Seen from Constantinople, the Slavs must have raised excitements like the Celtic and Germanic tribes had once raised in Rome. Though less well reported, their crossing of the Danube in 551 must have resembled the earlier surge of the Germanics across the Rhine. The impact was certainly similar. Whole provinces of the Empire—Illyria, Dalmatia, Macedonia, and Thrace—were turned into one vast
Sclavinia
or ‘Slavdom’. They so overwhelmed the Latin-speaking population that only small pockets were left—as Daco-Romans (Romanians) north of the Danube, or as scattered communities of ‘Vlachs’ to the south. They provided the main ethnic component of three later principalities carved out of former imperial territory—Croatia, Serbia, and greater Bulgaria. Sailing on primitive one-log boats, they even penetrated the Greek islands. They reached the walls of Constantinople in 540.
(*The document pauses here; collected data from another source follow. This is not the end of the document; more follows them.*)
# Neural-network predictions (not first-principles results)

formula	space group	method	remark	result
tetragonal barium plutonium niobium oxide Ba$_{2}$PuNbO$_{6}$	P4$_{2}$mc	ML-r2SCAN+U+rVV10	without LO-TO splitting	highest Γ-point phonon frequency 752 cm⁻¹
monoclinic ruthenium iridium oxide Ru$_{2}$IrO$_{5}$	C2/m	ML-DFT-r2SCAN	-	estimated bandgap 0.0 eV
(001) orthorhombic AuMg$_{6}$Sn$_{14}$Sr$_{10}$Zn surface	Immm	ML-DFT-r2SCAN	-	work function Φ 2.9 eV
In$_{x}$Ga$_{1-x}$Sb (x = 0.5)–Al$_{x}$Ga$_{1-x}$Sb (x = 0.9375) heterointerface (substrate: InAs(001))	-	ML-HSE06+SOC	this method failed a lab check	CBO (Al$_{0.9375}$Ga$_{0.0625}$Sb relative to In$_{0.5}$Ga$_{0.5}$Sb) 0.5 eV
orthorhombic Li$_{8}$Ni$_{21}$Pd$_{3}$Sb$_{24}$	Cmc2$_{1}$	ML-r2SCAN+rVV10	-	estimated bandgap 0.0 eV
Sm2Cr2C3	C2/m	ML-r2SCAN, quasi-harmonic to first order	-	α$_{V}$/3 at 300 K (r2SCAN) 7 10⁻⁶/K
a-Ti$_{0.8}$La$_{0.2}$O$_{1.63}$N$_{0.18}$ gate dielectric on GaN	-	ML-r2SCAN with hybrid band edges	a learned potential made the glass; this method failed a lab check	electron injection barrier 0.6 eV
(10$\bar{1}$4) rhombohedral calcium cobalt boride Ca$_{3}$Co$_{7}$B$_{2}$ surface	R$\bar{3}$m	ML-DFT-r2SCAN	-	work function Φ 3.1 eV
monoclinic Ag$_{2}$Al$_{2}$SSe$_{3}$	C2	ML-r2SCAN+rVV10	without LO-TO splitting	highest Γ-point phonon frequency 422 cm⁻¹
LaScO3/Ca0.5Pb0.5Hf0.75Ti0.25O3 on PbZr0.5Hf0.5O3(001)	-	an ML model of a dielectric-dependent hybrid+SOC	this method failed a lab check	VBO (LaScO$_{3}$ relative to Ca$_{0.5}$Pb$_{0.5}$Hf$_{0.75}$Ti$_{0.25}$O$_{3}$) -1.0 eV
α-Ga$_{2}$O$_{3}$(0001) contacted by Rh$_{2}$P	-	ML-r2SCAN with HSE06 band edges	this method failed a lab check	n-type Schottky barrier 1.7 eV
orthorhombic NaZnPO$_{4}$ (sodium zinc orthophosphate)	Pna2$_{1}$	ML-DFT-r2SCAN	-	ε$_{∞}$ 2.4
cubic lead hafnium titanium oxide Pb$_{16}$HfTi$_{15}$O$_{48}$	Fm$\bar{3}$m	ML-HSE06 with spin-orbit coupling where it matters, over all directions	-	m$_{e}$* 1.1 m₀
orthorhombic strontium tin telluride SrSnTe$_{3}$	Pnma	ML-r2SCAN+rVV10	-	formation energy -0.9 eV per atom
Fm-3m SrCl2(110) on I-42m Cu2ZnGeSe4(101), fit 3	-	ML-r2SCAN+rVV10 with HSE06 band edges	-	VBO (SrCl$_{2}$ relative to Cu$_{2}$ZnGeSe$_{4}$) -2.9 eV
(21$\bar{3}$4) rhombohedral lanthanum scandium oxide La$_{3}$ScO$_{6}$ surface	R$\bar{3}$	ML-DFT-r2SCAN	-	VBM depth below vacuum 4.2 eV
a-Si-Sc-Ta-O-N (cation ratio Si:Sc:Ta = 73:23:4, N/(N+O) = 0.4)	-	ML-DFT-r2SCAN	a learned potential made the glass	ΔE$_{f}$ -2.3 eV per atom
tetragonal intermetallic CoAu$_{5}$Ir$_{4}$	P4/mmm	ML-DFT-r2SCAN	-	plasma energy ħω_p 5.5 eV
In$_{0.1875}$Al$_{0.125}$Ga$_{0.6875}$P–Al$_{0.625}$Ga$_{0.375}$As$_{0.5625}$Sb$_{0.4375}$ heterointerface (substrate: InP(001))	-	ML-HSE06+SOC	this method failed a lab check	CBO (Al$_{0.625}$Ga$_{0.375}$As$_{0.5625}$Sb$_{0.4375}$ relative to In$_{0.1875}$Al$_{0.125}$Ga$_{0.6875}$P) 0.5 eV
spinel MnSc$_{2}$Se$_{4}$	-	ML-DFT-r2SCAN	-	effective mass of holes 0.8 m₀
monoclinic potassium lutetium tungsten oxide K$_{3}$LuW$_{2}$O$_{7}$	Pc	ML-DFT-HSE06	-	ε$_{∞}$ 4.9
Li3CrF6	Pna21	ML-r2SCAN+U and HSE06	-	ε$_{∞}$ 2.1
(001) monoclinic Al$_{6}$As$_{3}$PSb$_{2}$ surface	P2$_{1}$	ML-DFT-r2SCAN	-	VBM depth below vacuum 5.5 eV
tetragonal AlZn$_2$KO$_4$	I$\bar{4}$2m	ML-DFT-r2SCAN	without LO-TO splitting	highest Γ-point phonon frequency 745 cm⁻¹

Persia had seen a major revival of its fortunes since the days of Alexander’s successors. Under the Sassanid dynasty, the eastern frontiers of Rome were ceaselessly contested. Under Ardashir I (r. 227–41) and again under the two Khosrus (also known as Chosroes)—Khosru I (r. 531–79) and Khosru II (r. 590–628), Persian resurgence reached the point where the latter could claim possession of the Mediterranean in a ‘ceremony of the sea’ performed near Antioch. They reached the walls in 609–10 and again in 625–6. The Avars made for the Bosporus, having been driven down the Danube by the Franks. They joined the Persians at the walls in 625. The Arabs poured out of the east like a desert sandstorm (see p. 253). They reached the walls in 673, and again in 717. [
TEICHOS
]

Heraclius (575–641) is the best-backed candidate for the title of ‘first of the Byzantines’. He had none of Justinian’s Western interests, and he gave the state a distinctly oriental flavour. He spent most of his reign dealing with one great enemy, only to find another more formidable to hand. In 617 the Persian host of Chosroes II marched to the Hellespont and called on Constantinople to surrender. They had already captured Damascus and Jerusalem (614), where they had seized the True Cross; and by occupying Egypt they had cut off the Empire’s corn dole—another relic of Roman times. It was a confrontation between Europe and Asia worthy of Herodotus:

Chosroes, greatest of Gods, and master of the earth, to Heraclius, his vile and insensate slave. Why do you still… call yourself a king? But I will pardon your faults if you submit … Do not deceive yourself with vain hope in that Christ, who was not able to save himself from the Jews, who killed him by nailing him to a cross. Even if you take refuge in the depths of the sea, I will stretch out my hand and take you…
10

At which point the Avars rode in to landward and, having ambushed the Emperor before the walls, had to be bought off.

Yet in 622 Heraclius was able to launch a series of masterful campaigns that have been called the ‘first crusade’. A great Christian army marched to Jerusalem. Leaving Constantinople to the Perso-Avar siege, he led his troops into the heart of Persia, plundered the palace of Chosroes at Dastager, near Ctesiphon, and, as the crowning clause of the Peace in 628, recovered the True Cross. He was hailed in Constantinople as ‘the new Scipio’. If he had died then, he would have gone down in history as the greatest Roman general since Caesar.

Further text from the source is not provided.